The New York City Department of Health and Mental Hygiene
In New York City, the pressure for a restaurant to do well on its health inspection couldn’t be greater — a bad grade, or even a less-than-ideal “B,” can drive business to the ground.
Enter Letter Grade Consulting, an independent consulting agency that charges restaurants between $250 and $400 a month to get places in tip-top shape for their upcoming, surprise inspection.
Like the city’s health department, LGC considers it part of the job to show up unannounced, to review a restaurant’s hygiene.
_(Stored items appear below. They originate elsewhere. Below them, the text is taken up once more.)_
Compound; Space group; System; Method; Remark; Result
bare Cu(111); -; "reaction Hf(NMe2)4 → Hf(NMe2)3* + NMe2* (Hf(NMe2)4 = tetrakis(dimethylamido)hafnium) at a full inhibitor layer of HCOOH (bound by HCOOH → CHO2* + ½ H2; 6.7 per nm²), 1.48 nm² cell, gas at 10 Pa"; transition-state theory on r²SCAN+rVV10; "not checked against measurements; a lower path may exist; the inhibitors move aside, over an unknown barrier; the product can fall back, so it assumes a further step that takes 1 s; with estimated vibrations"; "log10 of the net rate per site in s⁻¹, ignoring competing reactions (150 °C) -4.6; log10 of the net rate per site in s⁻¹, ignoring competing reactions (250 °C) -7.2; log10 of the net rate per site in s⁻¹, ignoring competing reactions (350 °C) -9.0"
the aqueous cleavage of the Si-N bond of SiF3-N(SiH3)2 (a cluster model of silicon nitride) by water (helped by NH4⁺); -; 3 further explicit waters, etchant at 1 mol/L, an alternative to the lowest path found, associative path; ωB97M-V/SMD//B3LYP-D4; "this method missed its lab check; ωB97M-V's Si-N barriers are far below those from measured etch rates"; Gibbs energy barrier at 25 °C (largest rise from the reactants or any minimum reached first) 40.1 kJ/mol
TiAl3; I4/mmm; lanthanum impurity atoms dissolved, rich limits from the elemental reference phases or the onset of spontaneous vacancy formation, neglecting secondary compound phases; r2SCAN; this method missed its lab check; "equilibrium activation energy of diffusion by Al vacancies, from its most stable site (Ti-rich) 2.76 eV; equilibrium activation energy of diffusion by Al vacancies, from its most stable site (Al-rich) 4.74 eV"
an adatom of K on free-standing monolayer 2H-MoTe2; -; -; HSE06; "depends on the cell's size; not checked against measurements"; binding energy of the free neutral atom to the sheet (positive if bound) 1.40 eV
gaseous InH3(PMe3); -; name: trihydrido(trimethylphosphine)indium; ωB97M-V//ωB97X-D3(BJ); -; "H 1s share of the orbital emptied by vertical ionization 63 %; In 5p share of the orbital emptied by vertical ionization 28 %; share of the orbital emptied by vertical ionization that lies outside the free atoms' occupied shells 4 %; root-mean-square radius of the orbital emptied by vertical ionization 1.8 Å"
β-Si3N4(0001) surface terminated with 6.0 NH2 and 6.0 NH per nm²; -; band of the antisymmetric Si-N stretch of NH bonded to two Si (one mode per cell) at the reacting site before the step N-H* + Hf(NMe2)4 → N-Hf(NMe2)3* + HNMe2, 1.5 nm² supercell; r²SCAN+rVV10; "such values missed their lab check in r2SCAN+rVV10; less sure, as it couples to atoms that were held"; harmonic wavenumber 949 cm-1
wurtzite ZnO with Mg on 50% of the cation sites; -; stress-free, one quasi-random Zn24Mg24O48 cell, single domain; PBEsol; not checked against measurements; "elastic constant C11 195 GPa; elastic constant C12 111 GPa; elastic constant C13 100 GPa; elastic constant C33 174 GPa; elastic constant C44 44 GPa"
substitutionally doped 2H-WS2 (P63/mmc, Ta on W, site fraction 12.5%, N_Ta = 2.3×10²¹ cm⁻³); -; bulk layered structure, periodically repeated neutral impurities, r2SCAN+rVV10 lattice of the pure host, spin-orbit coupling not included; HSE06 on r²SCAN+rVV10 geometries; not checked against measurements; "Fermi level below the valence band edge (undoped host with as many holes in rigid bands) 0.745 eV; density of states at the Fermi level (undoped host with as many holes in rigid bands) 9.6e+21 per eV per cm³"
low-density amorphous InGaZnO4 (5.24 g/cm³), In atom (bonded to 6 O; 3.83 Å from the defect) at interstitial H (charge +1; as a hydroxyl; nearest metals Ga at 2.5 Å, Ga at 2.6 Å, Zn at 2.6 Å, In at 2.7 Å and Ga at 2.9 Å) by r²SCAN (remark: such values missed their lab check, which had only other elements; a learned potential made the glass) -> quadrupole coupling constant C_Q of ¹¹⁵In 246 MHz, asymmetry parameter of the nuclear quadrupole interaction 0.38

The company is one of a number of new businesses that have sprung up since the Department of Health and Mental Hygiene introduced letter grades a few years ago.
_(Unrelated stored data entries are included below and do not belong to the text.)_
Simulation summary

| crystal | symmetry | case | theory | remark | result |
|---|---|---|---|---|---|
| Mn$_{2}$Cr$_{3}$FeO$_{8}$ | R-3m | V$_\text{Mn}^{×}$, 28-atom supercell, referenced to the pure elements | r²SCAN+rVV10 | - | defect formation enthalpy ΔH$_{f}$ 4.94 eV |
| Y2GeO5 | C2/c | Co substituting for Ge, 1 in 4 | HSE06 hybrid DFT | doubtful: it includes the strain energy of another functional's geometry | substitutional energy 3.38 eV |
| BeZn$_{2}$SeTe$_{2}$ | P3m1 | - | DFT (PBEsol) | - | Debye temperature Θ$_{D}$ from the average sound velocity 267.4 K |
| CsLiCuAgBr$_{4}$ | C2 | - | DFT-LDA | doubtful: it includes the strain energy of another functional's geometry | ΔH$_{f}$ -1.12 eV atom⁻¹ |
| Zr$_{2}$Sn$_{2}$S$_{7}$Se | Pm | - | r²SCAN+rVV10 | doubtful: the gap is so narrow that the bands may be inverted | electron effective mass 0.53 m0 |
| Ta$_{2}$MoPd | P4/mmm | - | DFT (PBEsol) | - | Debye temperature Θ$_{D}$ from the average sound velocity 302.8 K |
| La$_{5}$SiTe$_{4}$ | I4/m | Ba$_\text{La}$ (next to 2 Si and 4 Te), 1-in-20 replacement | r2SCAN meta-GGA | - | substitutional energy 0.20 eV |
| CaZrTi$_{2}$O$_{7}$ | C2 | P$_\text{O}$ (site 3 of 4), 1-in-21 replacement | HSE06 hybrid DFT | - | calculated width of the largest electronic gap close to E$_{F}$ 1.868 eV; calculated HOMO-LUMO energy gap ΔE$_{HL}$ 1.868 eV; cell spin magnetic moment 1 μ_B; max. atomic spin moment m$_{s}$ 0.461 μ_B |
| L12 MnPt$_{3}$ | - | Nb$_\text{Pt}$, 1-in-24 replacement | r2SCAN meta-GGA | doubtful | cell spin magnetic moment 35.94 μ_B |
| tetragonal scheelite bismuth vanadate | - | - | r²SCAN0 | - | calculated width of the largest electronic gap close to E$_{F}$ 4.363 eV; calculated HOMO-LUMO energy gap ΔE$_{HL}$ 4.363 eV |
| C14 Laves phase KAg$_{2}$ | - | (10-10) face, t$_{film}$ = 9.9 Å | r²SCAN+D3(BJ)-ATM | - | work function Φ 2.25 eV |
| V$_{2}$MoCr | P4/mmm | (110) face, t$_{film}$ = 8.4 Å | r²SCAN+rVV10 | - | work function Φ 4.82 eV |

DFT results

r2SCAN predicts that an In atom (bonded to 5 O; 3.75 Å from the defect) at an O vacancy holding one H (charge +1; as H on metal; the missing O was bonded to 1 In and 3 Zn; nearest metals Zn at 1.9 Å, Zn at 2.3 Å, In at 2.6 Å, Zn at 2.9 Å and Ga at 3.2 Å) in a-InGaZnO4 (cooling rate 270 K/ps) (remark: not checked against measurements; a learned potential made the glass; includes a lasting rearrangement of the glass; without the cell's charged background, about 0.2 eV higher per unit of positive charge; with the core hole its sign may differ) has an initial-state In 1s binding-energy shift (relative to its element's mean in the defect-free film) of 0.15 eV and an initial-state In 1s binding-energy shift (relative to the same atom without the defect) of -0.42 eV.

Calculations on the (010) surface of ordered Na0.5Li0.5S in C2/m (thickness t = 4.6 Å) with DFT-PBE yield an EA of 3.29 eV.
With DFT-PBE, we obtain for the (100) surface of GeO4Ti in P-42_1m (thickness t = 9.1 Å) an EA of 5.76 eV.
| formula | system | method | remark | segregation energy at the most stable site, relative to the most stable site in bulk Mo (negative = bound) [eV] |
|---|---|---|---|---|
| Al in bcc Mo (at the Σ3 (110) twist GB) | 1.19 solutes per nm² of boundary | PBEsol | the same calculation in r2SCAN missed its lab check; the solute's site lies off the boundary plane | 0.05 |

First-principles data

| compound | symmetry | system | method | remark | result |
|---|---|---|---|---|---|
| F2HfMoO4 | Pmmm, no. 47 | under 2 GPa | DFT (PBE) | doubtful | lattice constant a 3.882 Å; lattice constant b 4.097 Å; lattice constant c 7.845 Å; mean distance from the Hf site to its 6 nearest neighbours 2.033 Å |
| Li2NbO7SrTa | P4/mmm, no. 123 | - | DFT (PBE) | doubtful: it includes the strain energy of another functional's geometry | formation energy -2.8 eV/atom |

Simulation summary

HSE06 gives Si3 W5 [I4/mcm] ((110)-plane biaxial strain: -0.8%) an electronic DOS in a window of about ±0.4 eV centered on the Fermi energy of 0.423 states/eV per atom, a ΔE vs. the undeformed cell of 3.181 meV per atom and an average of the two in-plane principal stresses (tension taken as positive) of -4.589 GPa.
HSE06 gives Al4 C1 O4 [Cmc2_1] (+6.75% [010]/[100] shear strain) a calculated energy gap of 5.07 eV.
r²SCAN gives Cd1 Cu2 S3 Se1 Ti1 [P1] a volumetric mass density of 4.598 g/cc, an average nearest-neighbor distance of 2.334 angstrom, an a of 5.497 angstrom, a b-axis length of 5.539 angstrom, a c lattice constant of 6.716 angstrom and a mean Ti-site bond distance (CN = 4) of 2.330 angstrom.
GAM gives K2NiF4-type La2NiO4 a maximum site-projected spin moment of 1.269 μB. When La2NiO4 (P42/ncm) is measured, the ordered moment is 1.7 μB (for Ni, roughly).
rMGGAC gives MgLaIrGe2 [I-4m2] (+3.6% uniaxial strain along [001]) an electronic DOS in a window of about ±0.2 eV centered on the Fermi energy of 0.404 states/eV per atom.
LDA predicts that K2 Na2 Po1 Se1 [P4/nmm] has an orientationally averaged effective hole mass (harmonic average) of 0.515 m_0, an isotropic shear modulus μ (Hill approximation) of 11.47 GPa, an E_VRH of 29.47 GPa, a C11 of 40.76 GPa and a C12 of 8.73 GPa.
B3LYP predicts that Br2 Pd1 S6 [P-1] has a calculated energy gap of 2.40 eV.
r²SCAN gives Mo6SnSi [P4/mmm] a mean atomic volume of 15.7 A^3/atom.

Simulation summary

Within Stillinger-Weber (force field), tetragonal ordered HgS0.25Se0.25Te0.5 in I-42m (uniaxially strained by +1.2% along [110]) is found to have an average volume per atom of 30 Å³/atom. monoclinic AlGa4In2AsSb6 in Cm was studied in HISS, where its average volume per atom equals 29 Å³/atom. Within TM, cubic Sc4PSe3 in Pm-3m (biaxially strained by +2% in the (111) plane) is found to have an average volume per atom of 20 Å³/atom. Within DFT-HSE06, monoclinic ordered CdSiP0.5Sb0.5As in C2 is found to have an average volume per atom of 25 Å³/atom.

“You can’t survive with a B on your window,” Letter Grade co-founder Rada Tarnovsky told the New York Times. “You have to have an A. We live in New York City. You can just cross the street to eat at an A place.”
Just like the health department, Tarnovsky’s inspectors — most of whom formerly worked for the health department — spot check every detail of the kitchen. A mouse was discovered during one recent LGC inspection, but the restaurant passed its next real inspection, the company told the Times.
Among the things LGC and its peer companies teaches restauranteurs is how to stay calm in the presence of an official inspector. “Department of health inspectors, they react to unnecessary panic,” LGC’s Leon Lubarsky said.